Book Spotlight & Giveaway: Becoming Clementine

We are so excited to have the chance to spotlight Becoming Clementine by Jennifer Niven. The wonderful people of Goldberg-McDuffie Communications have also graciously arranged for us to offer up one copy of the book to our followers. Check out the giveaway details at the end of this post.


 “Niven delivers a heart-stopping tale of wartime intrigue, romance, and high adventure…[a] realistic portrayal of World War II’s horror, heroism and sacrifice.” ~Romantic Times, (Top Pick) 

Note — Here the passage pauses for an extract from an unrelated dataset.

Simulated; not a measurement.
{"formula": "ZnNi9O10", "space_group": "P-1", "property": "electronic permittivity and Born charges", "method": {"name": "HSE06 perturbation theory, with the ions held, on the structure from r²SCAN+U (U = 2.4 eV on Ni), in its magnetic order", "program": "dft", "known_error": "In our tests of HSE06 on 15 magnetic insulators, beside four in which it gave no value or didn't finish, the electronic permittivity was typically 6% from the measured one, and no crystal's mean error was much over 10%, except in two compounds of Eu, whose values were 20 and 51% too high."}, "notes": ["The indices and the reflectance, at normal incidence, hold well below the gap and above the vibrations, and the polarisability is by Clausius and Mossotti's relation. A single permittivity is a mean over directions, and the single index and the reflectance follow from the mean electronic permittivity. The principal indices are listed lowest first, and the birefringence is their spread.", "Tensors have x along a and y in the plane of a and b, and a Born tensor is that of the atom at its site's listed position, with a row for each direction of the field. An element's sites are numbered in the structure's order.", "The structure's stability wasn't tested in HSE06.", "The remaining notes are on the crystal's structure and ground state.", "In our tests on oxides of divalent Mn or Ni, the gap in r²SCAN with a U was mostly too narrow, by up to 1.8 eV.", "r²SCAN+U can choose the wrong magnetic order, or give one to a crystal that really has none."], "caution": "Some of these results are doubtful; see the notes after them.", "values": {"electronic_permittivity": 5.02, "refractive_index": 2.24, "principal_refractive_indices": [2.239, 2.239, 2.244], "birefringence": 0.005, "reflectance_below_the_gap": 0.147, "electronic_polarisability_Å3_per_formula_unit": 25.2, "electronic_permittivity_tensor": [[5.02, 0.01, 0], [0.01, 5.02, 0.01], [0, 0.01, 5.02]], "born_charges_e": [{"site": "Zn", "mean": 2.49, "tensor": [[2.49, 0, -0.01], [0, 2.48, 0], [0, 0, 2.49]]}, {"site": "Ni1", "mean": 2.19, "tensor": [[2.22, -0.01, -0.01], [-0.01, 2.15, 0.03], [0, 0.03, 2.22]]}, {"site": "Ni2", "mean": 2.2, "tensor": [[2.2, 0.02, 0.03], [0.02, 2.22, 0.03], [0.02, 0.04, 2.18]]}, {"site": "Ni3", "mean": 2.19, "tensor": [[2.19, 0.01, 0.02], [0.01, 2.21, 0], [0.01, 0, 2.16]]}, {"site": "Ni4", "mean": 2.18, "tensor": [[2.18, 0.03, 0.01], [0.03, 2.18, 0.03], [0.01, 0.03, 2.19]]}, {"site": "Ni5", "mean": 2.19, "tensor": [[2.15, 0.02, 0.01], [0.02, 2.22, 0.01], [0.01, 0, 2.21]]}, {"site": "O1", "mean": -2.21, "tensor": [[-2.19, -0.02, -0.02], [-0.02, -2.23, -0.01], [0, 0, -2.2]]}, {"site": "O2", "mean": -2.2, "tensor": [[-2.2, -0.02, -0.04], [-0.02, -2.21, -0.02], [-0.01, -0.04, -2.18]]}, {"site": "O3", "mean": -2.2, "tensor": [[-2.19, -0.01, -0.02], [-0.02, -2.21, -0.02], [-0.03, -0.03, -2.19]]}, {"site": "O4", "mean": -2.23, "tensor": [[-2.24, -0.03, 0.02], [-0.02, -2.28, -0.02], [0.02, 0, -2.17]]}, {"site": "O5", "mean": -2.23, "tensor": [[-2.25, -0.04, 0], [-0.05, -2.18, 0.01], [-0.01, 0.01, -2.26]]}, {"site": "O6", "mean": -2.24, "tensor": [[-2.2, 0.03, -0.03], [0.04, -2.25, -0.04], [-0.02, -0.03, -2.28]]}]}, "structure": {"cell": {"a": 5.135, "b": 5.924, "c": 6.625, "alpha": 77.18, "beta": 75.09, "gamma": 73.28}, "sites": [["Zn", "1a", 0, 0, 0], ["Ni", "1c", 0, 0.5, 0], ["Ni", "2i", 0.2005, 0.3002, 0.5996], ["Ni", "2i", 0.2005, 0.7995, 0.6001], ["Ni", "2i", 0.3989, 0.6, 0.2005], ["Ni", "2i", 0.3997, 0.1002, 0.2005], ["O", "1f", 0.5, 0, 0.5], ["O", "1h", 0.5, 0.5, 0.5], ["O", "2i", 0.0997, 0.4003, 0.2999], ["O", "2i", 0.1004, 0.8993, 0.3023], ["O", "2i", 0.3017, 0.6982, 0.8987], ["O", "2i", 0.3025, 0.2012, 0.8994]], "relaxed_in": "r²SCAN+U (U = 2.4 eV on Ni)", "starting_structure": "a calculated one from the Materials Project"}, "ground_state": {"method": "r²SCAN+U", "program": "dft", "energy_above_hull_meV_per_atom": 13, "magnetic_order": "antiferromagnetic"}, "notes_on_the_results": {"notes": ["The field's k-mesh was a little too coarse. So HSE06's response is corrected by half of the change that PBEsol+U shows from that mesh to a converged one, since HSE06's electronic permittivity changed by about that share in our tests. Uncorrected, the mean electronic permittivity is 4.98."]}, "run_times": {"this_property": ["HSE06 single point (40 atoms, 12 k-points, spin-polarised): 66 s on 16 vCPUs (AMD EPYC).", "HSE06 DFPT permittivity and Born charges with their ground state (40 atoms, 12 k-points, spin-polarised): 57 min on 32 vCPUs (AMD EPYC).", "PBEsol+U single point, 2 runs (40 atoms, spin-polarised): 20 s (32 k-points) and 55 s (120 k-points) on 16 vCPUs (AMD EPYC).", "PBEsol+U single point with band energies, 2 runs (40 atoms, 120 k-points, spin-polarised): 76 s (bands at 22 k-points) and 1.9 min (bands at 110 k-points) on 16 vCPUs (AMD EPYC).", "PBEsol+U DFPT permittivity and Born charges with their ground state (40 atoms, 12 k-points, spin-polarised): 8.6 min on 16 vCPUs (AMD EPYC).", "PBEsol+U DFPT permittivity and Born charges with their ground state (40 atoms, 48 k-points, 192-point k-mesh for the field's response in a reduced basis, spin-polarised): 22 min on 32 vCPUs (Intel Xeon).", "Together these used 45 vCPU-hours."]}}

 “Niven continues her heroine’s growth from small-town Southern girl…[and] gives her plenty of hurdles to overcome, as well as a bit of romance, while readers learn more about the role women played in World War II.” ~Library Journal 

"Powerful, gripping, tragic, romantic, and inspiring. Becoming Clementine is a page-turner of a story, with its riveting, insightful, on-the-ground perspectives of World War II. Spellbinding." ~ James Earl Jones (Tony Award-winning, Emmy Award-winning actor) 

"I found Niven's authentic application of tradecraft a hidden gift in the espionage thriller that is Becoming Clementine. Read it for the intriguing tale and the intriguing tradecraft." ~ Linda McCarthy (founding curator of the CIA Museum) 

Acclaimed author Jennifer Niven has cultivated a devoted readership with her spellbinding Velva Jean series. The bestselling first book, Velva Jean Learns to Drive (her fiction debut), was based on her Emmy Award-winning film of the same name and was an Indie Pick for the August 2009 Indie Next List. Critics and fans alike have fallen in love with her series heroine, Velva Jean Hart. In a starred review for Velva Jean Learns to Fly, the second book in the series, Booklist called Velva Jean “a heroine with grit, grace, determination, and enough humanity to hook readers with ferocious tenderness, making them want to find and befriend her.” Now, Niven returns with BECOMING CLEMENTINE (Plume Original; September 25, 2012; $15.00), Velva Jean’s most thrilling and inspiring high-stakes adventure yet. 

 BECOMING CLEMENTINE honors the often forgotten heroes of WWII—women—and its release coincides with the 70th anniversary of the creation of the Office of Strategic Services, or OSS, which was a forerunner of the CIA. In addition, this September also marks the 70th anniversary of the first gathering of WASP recruits, who began training in the fall of 1942.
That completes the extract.